By Brett French - August 31, 2020 - Originally published in the Billings Gazette
Citing concerns about giving up access via historic forest trails, a Montana-based hunting group is encouraging its members to challenge a proposed land swap on the east side of the Crazy Mountains.
“We don’t believe abandoning two trails for one solves the problem,” said John Sullivan, Montana Backcountry Hunters & Anglers board chairman.
Sullivan sent an email to BHA’s 3,000 Montana members on Thursday detailing the group’s concerns. He said in a phone interview that the call to arms arose out of apprehension that the coalition advocating for the land exchange is seeking to avoid a public process by going directly to Montana's congressional delegation for approval.
“If they’re doing that, we want our membership to know and our delegation to know that we want it to go through the public process,” Sullivan said.
Members of the Crazy Mountain Working Group unveiled their proposed land exchange in mid-July. The group includes local landowners, as well as representatives of the Park County Environmental Council, the Montana Wildlife Federation, the Crow Tribe and the Yellowstone Club.
The proposal would give the Custer Gallatin National Forest 5,025 acres of private inholdings in the Crazy Mountains in exchange for 3,614 acres of forest lands. The trade would remove some of the private land inholdings in the mountain range providing the public with 30 square miles of contiguous public land between Big Timber Creek and Sweet Grass Creek. In exchange, landowners would acquire lower elevation forest parcels.

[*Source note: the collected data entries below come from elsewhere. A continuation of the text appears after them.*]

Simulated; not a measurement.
{"formula": "Hf2NiPdSn2", "space_group": "Pm", "property": "orbital make-up of the electronic states", "method": {"name": "r²SCAN, with Löwdin's projections of the states", "program": "our DFT code", "known_error": "In our tests on 61 crystals, our DFT code and VASP agreed within 0.05 eV on a centre and 1 point on a share nine times in ten, but another choice of orbitals often changes a share by 10 to 60% of itself, and typically moves a centre by 0.1 eV, or by 0.3 for an early metal's d and 0.7 for a metal's p."}, "notes": ["Our DFT code projects the states on free atoms' orbitals, made orthogonal by Löwdin's method, and our own script averages over energy, so counts and shares are approximate.", "A shell's centre is the mean energy of the middle 80% of its filled states, over all its element's atoms, and its marks are the means around their 10% and 90% points. Its count includes its share of the bonds, so a formally empty shell has one too.", "Energies are from the valence-band top, and states are counted down to −12 eV, or −17 for Hf 5d, Sn 5s and Sn 5p. A shell may have gaps between its marks, so its centre is a mean and needn't be a level. Weight in a distant band can pull a mark far out, and the centre too.", "The shares of the highest filled and the lowest empty state are means over any states that are degenerate with them. Those within 0.3 eV can differ, since a flatter band nearby can outweigh that state.", "The rest of the states lies in shells that aren't named, such as most elements' outer s, or in no orbital, as between the atoms. Most metals' empty p shells aren't projected on, so their neighbours' counts and shares take in part of that weight.", "These states are calculated without spin–orbit coupling, which would split Hf 5d and Sn 5p.", "The remaining notes are on the crystal's structure and ground state.", "In an intermetallic compound, boride, carbide or silicide of a transition metal, the gap in r²SCAN can be too wide as well as too narrow."], "structure": {"cell": {"a": 7.608, "b": 4.382, "c": 14.546, "beta": 99.85}, "sites": [["Hf", "1a", 0, 0, 0], ["Hf", "1a", 0.2426, 0, 0.7502], ["Hf", "1a", 0.4917, 0, 0.5021], ["Hf", "1a", 0.747, 0, 0.2444], ["Hf", "1b", 0.006, 0.5, 0.5039], ["Hf", "1b", 0.2469, 0.5, 0.2445], ["Hf", "1b", 0.5021, 0.5, 0.0035], ["Hf", "1b", 0.7597, 0.5, 0.7556], ["Ni", "1a", 0.1863, 0, 0.5651], ["Ni", "1a", 0.6878, 0, 0.0623], ["Ni", "1a", 0.9403, 0, 0.8155], ["Ni", "1b", 0.187, 0.5, 0.0616], ["Pd", "1a", 0.4339, 0, 0.31], ["Pd", "1b", 0.4375, 0.5, 0.8146], ["Pd", "1b", 0.6872, 0.5, 0.5658], ["Pd", "1b", 0.9368, 0.5, 0.3106], ["Sn", "1a", 0.1237, 0, 0.3796], ["Sn", "1a", 0.3716, 0, 0.1191], ["Sn", "1a", 0.6328, 0, 0.8787], ["Sn", "1a", 0.8809, 0, 0.6296], ["Sn", "1b", 0.1217, 0.5, 0.8787], ["Sn", "1b", 0.368, 0.5, 0.6256], ["Sn", "1b", 0.6248, 0.5, 0.3759], ["Sn", "1b", 0.8741, 0.5, 0.1196]], "relaxed_in": "r²SCAN", "starting_structure": "a calculated one from the Open Quantum Materials Database"}, "values": {"filled_shells": {"Hf 5d": {"electrons_per_atom": 3.0, "centre_eV": -2.36, "lower_mark_eV": -6.1, "upper_mark_eV": -0.6}, "Ni 3d": {"electrons_per_atom": 8.8, "centre_eV": -2.38, "lower_mark_eV": -3.2, "upper_mark_eV": -1.4}, "Pd 4d": {"electrons_per_atom": 9.1, "centre_eV": -4.19, "lower_mark_eV": -5.1, "upper_mark_eV": -2.8}, "Sn 5s": {"electrons_per_atom": 1.3, "centre_eV": -7.95, "lower_mark_eV": -9.2, "upper_mark_eV": -3.7}, "Sn 5p": {"electrons_per_atom": 3.1, "centre_eV": -2.84, "lower_mark_eV": -5.2, "upper_mark_eV": -0.9}}, "shares_within_0.3_eV_of_the_valence_band_top_percent": {"Hf 5d": 76, "Sn 5p": 15, "Ni 3d": 2, "Pd 4d": 2, "the rest": 5}, "shares_within_0.3_eV_of_the_conduction_band_bottom_percent": {"Hf 5d": 50, "Ni 3d": 22, "Sn 5p": 17, "Pd 4d": 7, "the rest": 3}, "shares_of_the_highest_filled_state_percent": {"Hf 5d": 84, "Sn 5p": 8, "Ni 3d": 2, "Pd 4d": 1, "the rest": 6}, "shares_of_the_lowest_empty_state_percent": {"Hf 5d": 49, "Ni 3d": 28, "Sn 5p": 15, "Pd 4d": 7, "the rest": 2}}, "ground_state": {"method": "r²SCAN", "program": "our DFT code", "energy_above_hull_meV_per_atom": 12, "magnetic_order": "none"}, "run_times": {"this_property": ["Our DFT code, r²SCAN single point with density of states (24 atoms, 84 k-points, 416-point k-mesh for the density of states): 5.4 min on 16 vCPUs (AMD EPYC)."]}}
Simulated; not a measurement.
{"formula": "Ta2NbRu", "space_group": "P4/mmm", "property": "relaxed structure and formation energy", "method": {"name": "r²SCAN", "program": "dft", "known_error": "On alloys and other crystals with few anions or none in our tests, it missed measured formation enthalpies by 0.05 eV per atom and volumes by 1.5% on average. Its competing phases and elements may have used one too. Put on one zero, their energies agreed within 0.13 meV per atom in nine of ten, but about one magnetic run in fifty ended in another state."}, "notes": ["A learned potential took the relaxation's first steps, and DFT finished it. No distortion of lower symmetry was looked for, except any that an order of spins or orbitals brings, so the crystal may be unstable against one.", "The values with spin–orbit coupling rest on a further run, with no atom moved. All the others leave it out.", "The hull is built from a list of measured and predicted phases of these elements, in the same method. Most of those were relaxed by a learned potential and then loosely by DFT, which in a few left the potential's cell as it was.", "In our tests the cohesive energies of 22 transition metals missed by 0.4 eV per atom on average, and a compound carries its elements' errors in proportion.", "The states at the Fermi level are averaged over about 0.1 eV.", "The formation energy is relative to bcc Ta, bcc Nb and hcp Ru."], "structure": {"cell": {"a": 4.556, "c": 3.207}, "sites": [["Ta", "2e", 0, 0.5, 0.5], ["Nb", "1a", 0, 0, 0], ["Ru", "1c", 0.5, 0.5, 0]], "relaxed_in": "r²SCAN", "before_relaxation": {"source": "a calculated one from the Open Quantum Materials Database", "space_group": "P4/mmm", "cell": {"a": 4.577, "c": 3.225}, "sites": [["Ta", "2e", 0, 0.5, 0.5], ["Nb", "1a", 0, 0, 0], ["Ru", "1c", 0.5, 0.5, 0]]}}, "values": {"formation_energy_eV_per_atom": -0.313, "energy_above_hull_meV_per_atom": 0, "cohesive_energy_eV_per_atom": 7.47, "band_gap_eV": 0.0, "states_at_fermi_level_per_eV_per_atom": 0.44, "unenhanced_sommerfeld_coefficient_mJ_per_K2_per_mol_of_atoms": 1.03, "density_g_per_cm3": 13.87, "volume_Å3_per_atom": 16.64, "magnetic_order": "none", "formation_energy_with_spin_orbit_eV_per_atom": -0.32, "band_gap_with_spin_orbit_eV": 0.0, "states_at_fermi_level_with_spin_orbit_per_eV_per_atom": 0.45, "dimensions_of_bonding": 3, "is_polar": false, "nearest_neighbours_Å": {"Ta–Nb": 2.79, "Ta–Ru": 2.79}, "neighbours": {"Ta": "4 Nb at 2.79 Å, 4 Ru at 2.79 Å and 6 Ta (2 at 3.21 and 4 at 3.22 Å)", "Nb": "8 Ta at 2.79 Å, 2 Nb at 3.21 Å and 4 Ru at 3.22 Å", "Ru": "8 Ta at 2.79 Å, 2 Ru at 3.21 Å and 4 Nb at 3.22 Å"}, "lowest_mixture_of_other_formulas": [{"formula": "Ta2Nb2Ru", "space_group": "I4/mmm", "share_of_atoms": 0.5, "formation_energy_eV_per_atom": -0.254, "structure_is_from": "Alexandria"}, {"formula": "Ta3NbRu2", "space_group": "Cmmm", "share_of_atoms": 0.3, "formation_energy_eV_per_atom": -0.365, "structure_is_from": "Alexandria"}, {"formula": "Ta3Ru", "space_group": "P4/mmm", "share_of_atoms": 0.2, "formation_energy_eV_per_atom": -0.313, "structure_is_from": "Alexandria"}], "energy_above_that_mixture_meV_per_atom": -14}, "notes_on_the_results": {"notes": ["Another structure of this formula, one from the Materials Project in space group Fm-3m, lies 20 meV per atom above the crystal.", "The relaxed crystal is itself among the listed phases, one from OQMD.", "No lower state came from starting with parallel or opposed spins."]}, "run_times": {"relaxation_and_ground_state": ["The learned potential PET-MAD, first guess at the structure, which DFT may not use (4 atoms): 10 s on 4 vCPUs (AMD EPYC).", "r²SCAN single point, 10 runs: from 7 s (4 atoms, 448 k-points, light settings) to 21 s (8 atoms, 224 k-points, spin-polarised, light settings) on 4 vCPUs, summing to 2.0 min.", "r²SCAN relaxation (4 atoms, 512 k-points, 6 steps): 12 s on 4 vCPUs (Intel Xeon).", "r²SCAN relaxation (4 atoms, 3,146 k-points, 4 steps): 11 s on 16 vCPUs (AMD EPYC).", "r²SCAN single point with band energies (4 atoms, 648 k-points, bands at 301 k-points): 13 s on 4 vCPUs (Intel Xeon).", "r²SCAN single point with density of states (4 atoms, 2,662 k-points): 12 s on 4 vCPUs (Intel Xeon).", "r²SCAN+SOC single point with density of states (4 atoms, 2,662 k-points): 15 s on 16 vCPUs (AMD EPYC).", "Together these used 18 vCPU-minutes."]}}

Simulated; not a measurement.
{"formula": "KAuF6", "space_group": "R-3m", "property": "orbital make-up of the electronic states", "method": {"name": "r²SCAN, with Löwdin's projections of the states", "program": "our DFT code", "known_error": "In our tests on 61 crystals, our DFT code and VASP agreed within 0.05 eV on a centre and 1 point on a share nine times in ten, but another choice of orbitals often changes a share by 10 to 60% of itself, and typically moves a centre by 0.1 eV, or by 0.3 for an early metal's d and 0.7 for a metal's p."}, "notes": ["Our DFT code projects the states on free atoms' orbitals, made orthogonal by Löwdin's method, and our own script averages over energy, so counts and shares are approximate.", "A shell's centre is the mean energy of the middle 80% of its filled states, over all its element's atoms, and its marks are the means around their 10% and 90% points. Its count includes its share of the bonds, so a formally empty shell has one too.", "What a shell has below the lowest energy that is counted, as in the 2s bands of N, O and F, is left out, so its count can be short.", "Energies are from the valence-band top, and states are counted down to −12 eV, or −17 for K 3p. A shell may have gaps between its marks, so its centre is a mean and needn't be a level. Weight in a distant band can pull a mark far out, and the centre too.", "The shares of the highest filled and the lowest empty state are means over any states that are degenerate with them. Those within 0.3 eV can differ, since a flatter band nearby can outweigh that state.", "The rest of the states lies in shells that aren't named, such as most elements' outer s, or in no orbital, as between the atoms. Most metals' empty p shells aren't projected on, so their neighbours' counts and shares take in part of that weight.", "These states are calculated without spin–orbit coupling, which would split Au 5d.", "The remaining notes are on the crystal's structure and ground state.", "A real form can lie above another if it is made at high pressure or temperature. DFT can also misrank two forms, as r²SCAN puts rutile above anatase, and hcp Co above bcc.", "In our tests on compounds of Rh, Ir, Pd, Pt or Au with oxygen or a halogen, the gap in r²SCAN was typically 30 to 50% narrower than HSE06's, which may itself be too wide."], "caution": "The crystal's structure or ground state is in some doubt; see the notes after the results.", "values": {"filled_shells": {"K 3p": {"electrons_per_atom": 6.0, "centre_eV": -9.36, "lower_mark_eV": -9.4, "upper_mark_eV": -9.3}, "Au 5d": {"electrons_per_atom": 7.9, "centre_eV": -5.01, "lower_mark_eV": -6.6, "upper_mark_eV": -0.3}, "F 2p": {"electrons_per_atom": 5.5, "centre_eV": -2.02, "lower_mark_eV": -5.2, "upper_mark_eV": -0.5}}, "shares_within_0.3_eV_of_the_valence_band_top_percent": {"F 2p": 75, "Au 5d": 24, "the rest": 1}, "shares_within_0.3_eV_of_the_conduction_band_bottom_percent": {"F 2p": 55, "Au 5d": 42, "the rest": 4}, "shares_of_the_highest_filled_state_percent": {"F 2p": 76, "Au 5d": 23, "the rest": 1}, "shares_of_the_lowest_empty_state_percent": {"F 2p": 53, "Au 5d": 43, "the rest": 4}}, "structure": {"cell": {"a": 7.596, "c": 7.254}, "sites": [["K", "3a", 0, 0, 0], ["Au", "3b", 0, 0, 0.5], ["F", "18h", 0.1157, 0.8843, 0.659]], "relaxed_in": "r²SCAN", "starting_structure": "a measured one from the Crystallography Open Database"}, "ground_state": {"method": "r²SCAN", "program": "our DFT code", "energy_above_hull_meV_per_atom": 6, "magnetic_order": "none"}, "notes_on_the_results": {"notes": ["The highest energy at which K 3p holds most of the states is −9.32 eV, and the next band begins 2.65 eV above that.", "The remaining notes are on the crystal's structure and ground state.", "The crystal lies 6 meV per atom above another structure of this formula, one from our own calculations in space group R-3."]}, "run_times": {"this_property": ["Our DFT code, r²SCAN single point with density of states (8 atoms, 5×5×5 k-mesh, 12×12×12 k-mesh for the density of states): 7 s on 16 vCPUs (AMD EPYC)."]}}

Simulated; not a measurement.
{"formula": "CeErS3", "space_group": "P2_1/m", "property": "surface energy and work function", "of": {"face": "(1 0 -1)", "termination": "S (out of CeS), with S at 0.33 Å, Er at 1.04 Å, Ce (out of CeS) at 1.45 Å and ErS2 at 2.08 Å beneath it as cut"}, "method": {"name": "r²SCAN on a slab", "program": "our DFT code", "known_error": "In our r²SCAN tests on four faces of Fe and Ni, work functions were 0.25 to 1.0 eV too low, and Fe's mean surface energy matched measurement; other magnets' are untested."}, "notes": ["The slab was started in the crystal's magnetic order, and no other was tried at the face.", "Its f electrons can settle in other orbitals than the crystal's, which isn't checked directly. In our tests that moved a metal's surface energy by about 0.1 J/m², and made an oxide's far too high.", "The surface stress is rough: in our test on one face of a metal, it went from 0.8 to 1.9 N/m with the mesh and the thickness.", "The moments are sizes, for each element's outermost atoms, however deep those lie. Each is within a sphere whose radius is about 0.4 of its atom's shortest bond, so a change in that bond at the face changes the value by that alone.", "The cut isn't flat, but goes round some atoms.", "The cut breaks 9.1 Er–S (2.65 to 2.89 Å) and 4.5 Ce–S (3.04 to 3.08 Å) bonds per nm², for the two new faces together.", "The slab is bare and stoichiometric. A learned potential (PET-OMat) chose its cut and starting positions, from which r²SCAN relaxed it, with its middle held. A reconstruction may have been missed, and no other thickness was tried.", "The remaining notes are on the crystal's structure and ground state.", "Er is calculated as trivalent, with its 4f electrons held in the core, so their moment and levels are left out. Its PAW file is pslibrary's, regenerated with an added f projector that was set by agreement with VASP.", "r²SCAN leaves the 4f electron of trivalent Ce at the Fermi level, which can make an insulator a metal. A partly filled 4f shell has several states in r²SCAN, and a calculation can end in one that is up to 0.1 eV per atom above the lowest.", "Beside the open 4f shell of trivalent Ce, Eu or Yb, the gap in r²SCAN usually opens at the 4f levels, and was 4 to 8 times too narrow in our tests on five oxides.", "r²SCAN can choose the wrong magnetic order, or give one to a crystal that really has none."], "caution": "The crystal's structure or ground state is in some doubt; see the notes after the results.", "values": {"surface_energy_J_per_m2": 0.88, "work_function_eV": 4.48, "tensile_surface_stress_averaged_over_directions_N_per_m": 0.4, "outer_atoms_move_out_from_slab_middle_A": {"S": 0.02}, "moment_within_spheres_of_topmost_atoms_μB": {"Ce": 0.84}, "their_moment_within_spheres_in_the_crystal_μB": {"Ce": 0.98}}, "structure": {"cell": {"a": 11.022, "b": 3.965, "c": 21.53, "beta": 101.28}, "sites": [["Ce", "2e", 0.0901, 0.25, 0.3636], ["Ce", "2e", 0.2001, 0.25, 0.0374], ["Ce", "2e", 0.3084, 0.25, 0.2334], ["Ce", "2e", 0.6972, 0.25, 0.2666], ["Er", "2e", 0.0303, 0.25, 0.8509], ["Er", "2e", 0.1798, 0.25, 0.546], ["Er", "2e", 0.4464, 0.25, 0.9167], ["Er", "2e", 0.5225, 0.25, 0.5875], ["S", "2e", 0.037, 0.25, 0.2295], ["S", "2e", 0.1253, 0.25, 0.6631], ["S", "2e", 0.2545, 0.25, 0.8237], ["S", "2e", 0.3641, 0.25, 0.4646], ["S", "2e", 0.4538, 0.25, 0.1346], ["S", "2e", 0.494, 0.25, 0.7201], ["S", "2e", 0.6436, 0.25, 0.0137], ["S", "2e", 0.6578, 0.25, 0.4016], ["S", "2e", 0.7482, 0.25, 0.6732], ["S", "2e", 0.795, 0.25, 0.8647], ["S", "2e", 0.9142, 0.25, 0.5367], ["S", "2e", 0.9421, 0.25, 0.0564]], "relaxed_in": "r²SCAN", "starting_structure": "a calculated one from the Materials Project", "slab": {"atoms": 80, "thickness_A": 10.5, "surface_cell": {"a": 7.93, "b": 22.18, "gamma": 90.1}}}, "ground_state": {"method": "r²SCAN", "program": "our DFT code", "energy_above_hull_meV_per_atom": 2, "magnetic_order_without_the_4f_moments_of_Er": "ferromagnetic", "kind_of_order_is_decided_in_this_method": false}, "notes_on_the_results": {"notes": ["The remaining notes are on the crystal's structure and ground state.", "The magnetic order is undecided, since the lowest states are too close to rank with confidence.", "A distortion to a lower symmetry shifts atoms by up to 0.03 Å, which is averaged out in the structure that is given."]}, "run_times": {"this_property": ["The learned potential PET-OMat, first guess at the structure, which DFT may not use (80 atoms): 12 s on 4 vCPUs (Intel Xeon).", "The learned potential PET-OMat, screening and relaxations of candidate slabs, 4 runs: from 88 s (at most 96 atoms, 1 face) to 8.2 min (at most 170 atoms, 7 faces) on 16 vCPUs (AMD EPYC), summing to 15 min.", "Our DFT code, r²SCAN relaxation in a fixed cell, 2 runs (80 atoms, 20 k-points, spin-polarised, cell with vacuum): 13 min (5 steps) and 15 min (4 steps) on 32 vCPUs (Intel Xeon).", "Our DFT code, r²SCAN relaxation in a fixed cell, 2 runs (80 atoms, 10 k-points, spin-polarised, cell with vacuum, 5 steps): 4.2 to 16 min each on 16 vCPUs.", "Our DFT code, r²SCAN single point, 3 runs (80 atoms, spin-polarised): from 11 min (147 k-points) to 14 min (140 k-points) on 32 vCPUs (Intel Xeon), summing to 37 min.", "Our DFT code, r²SCAN single point, 4 runs (80 atoms, spin-polarised): from 3.5 min (21 k-points, cell with vacuum) to 20 min (35 k-points, cell with vacuum) on 16 vCPUs, summing to 54 min.", "Our DFT code, r²SCAN single point with band energies (80 atoms, 35 k-points, bands at 17 k-points, spin-polarised, cell with vacuum): 15 min on 32 vCPUs (Intel Xeon).", "Together these used 67 vCPU-hours.", "These runs were for 4 cuts of its faces together."]}}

The other half of the exchange involves the exclusive Yellowstone Club in Big Sky. The club is seeking 500 acres of high elevation forest terrain for its skiers in exchange for 558 acres of land along the nearby Inspiration Divide Trail, which accesses the east side of Cedar Mountain in the Madison Range.
To incentivize the trade, the Yellowstone Club is also offering to finance the construction of a 22-mile trail in the Crazies that would connect Big Timber Creek — the only undisputed public access point on the east side — with Sweet Grass Creek. Connecting the two drainages would tie into existing trails to create a 40-mile loop route. The club has also offered to expand the parking area at the trailhead near Half Moon Campground.
The coalition has held open houses regarding its proposal to provide information to the public in the region. It is also taking public comments on the project through the end of August.
"We have actively sought input from all groups, extended our comment period, and have held four in-person open houses which has resulted in productive, grassroots participation in this process," said Erica Lighthiser, of the PCEC, in an email. "There have been several helpful suggestions that we will incorporate or address in the next draft of the proposal. After feedback has been considered, we will formally submit the proposal to the Forest Service for further review."
The Montana Wildlife Federation, an umbrella organization for state hunting and wildlife groups, has had one of its member at the table during the negotiations and supports putting the deal through the Forest Service’s public environmental process as a starting point for discussions, said Nick Gevock, conservation director for the group.
In return for their allegiance, Gevock said MWF made demands of the coalition including: no shrinkage of the Forest Service boundary; any lands that leave public ownership must have an easement preventing development; a first right of refusal to buy any parcels that are exchanged if they are put on the market; and nothing should affect ongoing litigation regarding public access via historic Forest Service trails.
“I will say we strongly encourage the public to weigh in on this,” he said.
“Our long-term goal is to acquire all of those inholdings of private lands in the Crazies,” Gevock added. “We saw this as the beginning, not the end.”
The Montana Chapter of Backcountry Hunters & Anglers cites several concerns about the working group’s proposal. They include:
- The public is giving up much better wildlife habitat at lower elevations for higher elevation interior lands of lesser value to wildlife and therefore to hunters.
- The new trail proposed to start at Big Timber Canyon is 22 miles from Sweet Grass Canyon, much farther than the current — albeit contested — route that starts at the mouth of Sweet Grass Canyon.
“It’s the view of the Forest Service and us that (the Sweet Grass Canyon trail) is a public trail,” Sullivan said.
He pointed to a 2015 letter from Custer Gallatin National Forest supervisor Mary Erickson to Sen. Steve Daines as proof. In the letter, Erickson writes that the “Forest Service maintains that it holds unperfected prescriptive rights” to the trail up the canyon and from Big Timber Canyon to Sweet Grass “based on a history of maintenance with public funds and historic and continued public and administrative use.”
Without some assurance of unrestricted access to Sweet Grass Canyon via the historic trail, Sullivan said his group can’t support the coalition’s proposed land swap.
Access to the east side of the Crazy Mountains has long been contested by landowners who feel they've been unfairly treated by public access advocates and the Forest Service. An old trail circled the mountains as part of a route forest rangers used to patrol the area up until the 1950s. When the trail fell into disrepair and new landowners moved in, the route’s legality across private land was challenged.